§ **Task instructions**
Copy exactly, please, the lines of the data from its start through the line containing "Bulk modulus (GPa) | PET-OMat-S gives 146".

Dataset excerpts
▽
Orthorhombic CoAuCu4 from first principles

CoAuCu4 was modelled from RhAuCu4 (Pmmm) by replacing Rh by Co.

How was it computed?
PBEsol: plane-wave DFT (Quantum ESPRESSO), gave the structure
PET-OMat-S: machine-learned potential, relaxed for itself

Computing times, on virtual CPUs of a shared Intel Xeon server
Method | k-points | One run
PBEsol (Quantum ESPRESSO) | 13×11×5 | 5.2 min on 8 CPUs
PET-OMat-S | n/a | under 1 s on 1 CPU
PBEsol+DMFT (w2dynamics) | 14×10×4 | not given
One run is the wall time to compute the 6-atom cell from scratch, at fixed geometry with those k-points, plus any analysis of its bands, orbitals and charges, which differs between methods. DMFT's k-points and times are for primitive cells, which can have fewer atoms, and one run covers its bands and all the iterations of its loop.

The density of states is a broadened average over interpolated bands, and can be 20% or more from the value at the Fermi level itself. The spins were started parallel, and another order may lie lower.

Where are the atoms?
The crystal is orthorhombic, Pmmm (No. 47), with a = 2.625 Å, b = 3.483 Å, c = 8.006 Å. Its sites are Cu 2q (0, 0, 0.310), 2t (1/2, 1/2, 0.154); Co 1a (0, 0, 0); Au 1h (1/2, 1/2, 1/2).

What does the calculation predict?
Property | Method and value
Formation energy (eV/atom) | PBEsol gives 0.099, PET-OMat-S gives 0.087
Spin moment per atom (μB) | PBEsol gives 0.26
Volume per atom (Å³) | PBEsol gives 12.20, PET-OMat-S gives 12.78
Bulk modulus (GPa) | PET-OMat-S gives 146
Density of states at E_F (states/eV per atom) | PBEsol gives 0.72

It has no band gap in PBEsol, and the states at the Fermi level are mainly Co d and Cu d. Dynamical mean-field theory (PBEsol+DMFT in w2dynamics; U = 7.3 eV and J = 0.88 eV on Co d) describes the paramagnet at 600 K. Such results depend on U and J. The paramagnet is a metal whose quasiparticles are damped, so its mass enhancement is rough. It has a mass enhancement of 3.6 and unscreened d moments of up to 1.3 μB.

What is known of its stability?
At 0 K, PET-OMat-S finds a vibration that is very soft or unstable. In PBEsol it is unstable against its elements.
△
§ **Solved exercise**
Orthorhombic CoAuCu4 from first principles

CoAuCu4 was modelled from RhAuCu4 (Pmmm) by replacing Rh by Co.

How was it computed?
PBEsol: plane-wave DFT (Quantum ESPRESSO), gave the structure
PET-OMat-S: machine-learned potential, relaxed for itself

Computing times, on virtual CPUs of a shared Intel Xeon server
Method | k-points | One run
PBEsol (Quantum ESPRESSO) | 13×11×5 | 5.2 min on 8 CPUs
PET-OMat-S | n/a | under 1 s on 1 CPU
PBEsol+DMFT (w2dynamics) | 14×10×4 | not given
One run is the wall time to compute the 6-atom cell from scratch, at fixed geometry with those k-points, plus any analysis of its bands, orbitals and charges, which differs between methods. DMFT's k-points and times are for primitive cells, which can have fewer atoms, and one run covers its bands and all the iterations of its loop.

The density of states is a broadened average over interpolated bands, and can be 20% or more from the value at the Fermi level itself. The spins were started parallel, and another order may lie lower.

Where are the atoms?
The crystal is orthorhombic, Pmmm (No. 47), with a = 2.625 Å, b = 3.483 Å, c = 8.006 Å. Its sites are Cu 2q (0, 0, 0.310), 2t (1/2, 1/2, 0.154); Co 1a (0, 0, 0); Au 1h (1/2, 1/2, 1/2).

What does the calculation predict?
Property | Method and value
Formation energy (eV/atom) | PBEsol gives 0.099, PET-OMat-S gives 0.087
Spin moment per atom (μB) | PBEsol gives 0.26
Volume per atom (Å³) | PBEsol gives 12.20, PET-OMat-S gives 12.78
Bulk modulus (GPa) | PET-OMat-S gives 146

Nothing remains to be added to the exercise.